Watching over all of it was a brand-new water safety team, out on kayaks and paddleboards, keeping 1,300 swimmers on course, upright and cheerful. They were, in a word, magnificent. Not one swimmer went unwatched or uncared for. "The best organised event I've ever taken part in," one swimmer told us. "Superb from start to finish. Staff, volunteers, lifeguards, were all great and the swim was perfect."
The field spread out the way it always does over a distance like this. It’s not a race, but at the sharp end Paul Martin came home on Saturday in 1:51:33, with Andrew Stobbs going 1:53:53 on Sunday. At the other end, our slowest swimmer was out there for the best part of four hours alone with their thoughts, the scenery and the river. Two very different swims, and every bit as valuable as one another. As we always say: the winner is the one who enjoys it the most.

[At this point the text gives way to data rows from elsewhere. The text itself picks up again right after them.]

Calculated properties

- Pt2Nd2O7 (Fd-3m), face: (2 1 1): a search for surface states (r2SCAN) (remark: may differ on a face or cut of like energy; 4f levels left out) calculated total extent of surface states into the band gap 1.41 eV
- SnCaSr (Pnma), face: (0 1 0): a search for surface states (r2SCAN) calculated total extent of surface states into the band gap 0.08 eV, calculated extension of filled surface states into the gap from the valence band edge 0.08 eV, calculated extent of unoccupied surface states into the band gap 0.00 eV
- AlGeTe3 (R-3): a search for surface states (r2SCAN) calculated total extent of surface states into the band gap 0.00 eV, calculated extension of filled surface states into the gap from the valence band edge 0.00 eV, calculated extent of unoccupied surface states into the band gap 0.00 eV
- indium metaphosphate (InP3O9) (P-1), face: (1 0 0): a search for surface states (r2SCAN) calculated total extent of surface states into the band gap 2.72 eV, calculated extension of filled surface states into the gap from the valence band edge 2.47 eV, calculated extent of unoccupied surface states into the band gap 0.25 eV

DFT results

Cd₂HgS₂Se(112̄0) (P3m1, No. 156), slab thickness = 8.5 Å by HSE06@PBE => conduction band minimum below the vacuum level 4.4 eV
ordered PbS₀.₅Se₀.₅(112̄0) (R3̄m, No. 166), slab thickness = 10.6 Å by r²SCAN => ionization energy 4.5 eV
HfZrSi₂O₈ (C2/m, No. 12) by BLYP => calculated max. energy gap near EF 2.569 eV, calculated gap between the highest occupied and lowest unoccupied levels 2.569 eV
rock-salt HfN (Fm-3m), O substituting for N, 1 in 16 by vdW-DF-cx => density of states N(E) averaged over approximately EF ± 0.4 eV 0.291 states/eV per atom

DFT results

| compound | symmetry | case | theory | isotropic Migdal–Eliashberg critical temperature [K] |
|---|---|---|---|---|
| Mg6Rh5Au | No. 65 | - | isotropic Eliashberg theory in PBEsol | 0.0 |
| Ti3NbC | C2/m | - | isotropic Eliashberg theory in r2SCAN | 4.5 |
| ScTaC | Pmmn | - | isotropic Eliashberg theory in r2SCAN | 0.0 |
| LaRhCd3 | No. 11 | - | isotropic Eliashberg theory in r2SCAN | 0.2 |
| NiPt3Si4 | No. 11 | - | isotropic Eliashberg theory in r2SCAN | 0.1 |
| YMoN2 | Pnma | - | isotropic Eliashberg theory in r2SCAN | 0.0 |
| Ti8ON3 | No. 10 | spin-orbit: if heavy | isotropic Eliashberg theory in r2SCAN | 0.0 |
| ScZrN2 | R-3m | - | isotropic Eliashberg theory in PBEsol | 2.0 |
| Sc8C2N3 | C2/m | - | isotropic Eliashberg theory in PBEsol | 0.0 |
| Zr4Ga5 | I4/mmm | - | isotropic Eliashberg theory in r2SCAN | 0.6 |
| Ti2CN | R-3m | spin-orbit: if heavy | isotropic Eliashberg theory in r2SCAN | 2.0 |
| ScRhSi2 | Pnma | - | isotropic Eliashberg theory in r2SCAN | 0.0 |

Computed values

- NaLiNb2O6 (space group R32): GGA-PBE volume per atom 11.5 Å³/atom
- Al3As2Sb (space group Cm), +2% biaxial strain in the (001) plane: r²SCAN volume per atom 25.5 Å³/atom
- tetragonal Al$_2$AsP (space group P-4m2): r²SCAN volume per atom 21.7 Å³/atom
- ilmenite-type SnTiO$_3$: GGA-PBEsol volume per atom 15.3 Å³/atom
- t-HfO$_2$, under uniaxial strain of +3% in the [100] direction: PET-OMAD-S (machine-learned potential) volume per atom 11.0 Å³/atom [experiment: unstrained HfO2 (P21/c): volume 11.53 Å³/atom (diffraction)]
- cubic Na$_3$InF$_6$ (space group Fm-3m), at 10 GPa: DFT-LDA volume per atom 12.5 Å³/atom
- tetragonal WS$_3$ (space group P4/mbm): PET-OMat-S (machine-learned potential) (remark: doubtful: it relaxed to a cell whose proportions differ from the given one's by over 8%) volume per atom 40.2 Å³/atom
- monoclinic ZrTi$_3$O$_8$ (space group P2), at 5 GPa: AM05 volume per atom 10.4 Å³/atom
- tetragonal Sr$_2$ZrSnO$_6$ (space group P4/m): MACE-MPA-0 (machine-learned potential) volume per atom 14.1 Å³/atom
- Pt2GeSi (space group Pmc21): PET-OMAD-S (machine-learned potential) volume per atom 15.5 Å³/atom
- trigonal InGaAs$_2$ (space group P3m1): GFN1-xTB (tight binding) volume per atom 25.2 Å³/atom
- SnPt2Se6 (space group P-3m1), +2% biaxial strain in the (0001) plane: rev-vdW-DF2 volume per atom 22.6 Å³/atom
- rhombohedral Ga$_4$Al$_3$P$_7$ (space group R3m): GGA-PBEsol volume per atom 20.3 Å³/atom
- tetragonal KBiHf$_2$O$_6$ (space group P4/mmm): PET-OMat-S (machine-learned potential) volume per atom 14.0 Å³/atom
- rhombohedral PdNiSi$_4$ (space group R-3m): GGA-PBE volume per atom 15.0 Å³/atom
- rhombohedral MgS$_2$ (space group R-3m), C2/m symmetry prior to optimization: GGA-PBE volume per atom 20.9 Å³/atom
Calculated properties

dissociative attachment process e + NbFCl3 → Cl⁻ + NbFCl2 in the gas phase
functional: CCSD(T)//ωB97X-D3(BJ)
remark: not checked against measurements
thermochemical threshold energy at 0 K: 0.49 eV

Cu, hydrogen at an interstitial site, in the lowest-lying minimum on its diffusion path
functional: GGA-PBEsol
remark: this method missed its lab check
relaxation volume: 2.6 Å³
compound, case, theory, remark, static dielectric constant along a, static relative permittivity along the b axis, c-axis static κ
perovskite SrTiO3 with 2 La for Sr and 1 Sr vacancy in 4 formula units, "lowest arrangement found, stress-free, space group Amm2, pseudocubic axes a ≤ b ≤ c, single domain at 0 K and fixed strain", r2SCAN+rVV10 with its own Born charges and ε∞, "this method missed its lab check; a very soft mode makes the permittivity uncertain along one axis; the cell is polar, so this may be a frozen ferroelectric's response; omits the quantum motion that keeps real SrTiO3 non-polar", 355, 113, 134
rutile-type TiO2 with 1 substitutional B on the Ti sublattice and 1 interstitial H per 8-formula-unit cell, "lowest-energy configuration found, relaxed to zero stress, space group P1, ideal rutile axes with a ≤ b, single domain at 0 K and constant strain", r2SCAN+rVV10 with its own Born charges and ε∞, "this method missed its lab check; the cell is polar, so this may be a frozen ferroelectric's response; undoped rutile TiO2 comes out much too soft", 72.1, 82.0, 67.5
BaZrO3 perovskite, "monodomain I4/mcm crystal, stress-free lattice, a ≤ b ≤ c in the pseudocubic frame, fixed-strain values at 0 K", r2SCAN+rVV10 with PBEsol's Born charges and ε∞, its symmetry isn't settled, 48.6, 48.9, 48.2
CaGeO3 perovskite, "Pnma, relaxed to zero stress, pseudocubic a ≤ b ≤ c, monodomain, T = 0 K, strain held fixed", DFT-LDA, -, 17.9, 17.4, 17.4
PrScO3 perovskite, "Pnma, relaxed to zero stress, pseudocubic a ≤ b ≤ c, monodomain, T = 0 K, strain held fixed", GGA-PBEsol, -, 25.2, 25.4, 25.4
anatase SnO2, "stress-free, space group I41/amd, the ideal anatase cell's axes a ≤ b, single domain at 0 K and fixed strain", DFT-LDA, the same calculation in r2SCAN+rVV10 missed its lab check, 9.77, 9.77, 8.44
rutile TiO2 with 2 Al for Ti and 2 interstitial H in 8 formula units, "lowest arrangement found, stress-free, space group P1, the ideal rutile cell's axes a ≤ b, single domain at 0 K and fixed strain", r2SCAN+rVV10 with its own Born charges and ε∞, this method missed its lab check; undoped rutile TiO2 comes out much too soft, 37.6, 44.6, 67.3
CaHfO3 perovskite, "Pnma, relaxed to zero stress, pseudocubic a ≤ b ≤ c, monodomain, T = 0 K, strain held fixed", GGA-PBEsol, -, 40.9, 25.5, 25.5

Helped Out, A mug as a medal
Swimmers arrived at our generous hosts, Dart Marina, to be helped from the water by our volunteers, our sponsors and our CEO, who spent two days lifting exhausted, elated people back onto dry land and grinning at every single one of them.
Out through the marina, past spectators sitting in the sunshine with a cold drink, cheering and clapping and raising a glass to every wetsuit that squelched past. A guard of honour, essentially, staffed by strangers who had simply come to watch.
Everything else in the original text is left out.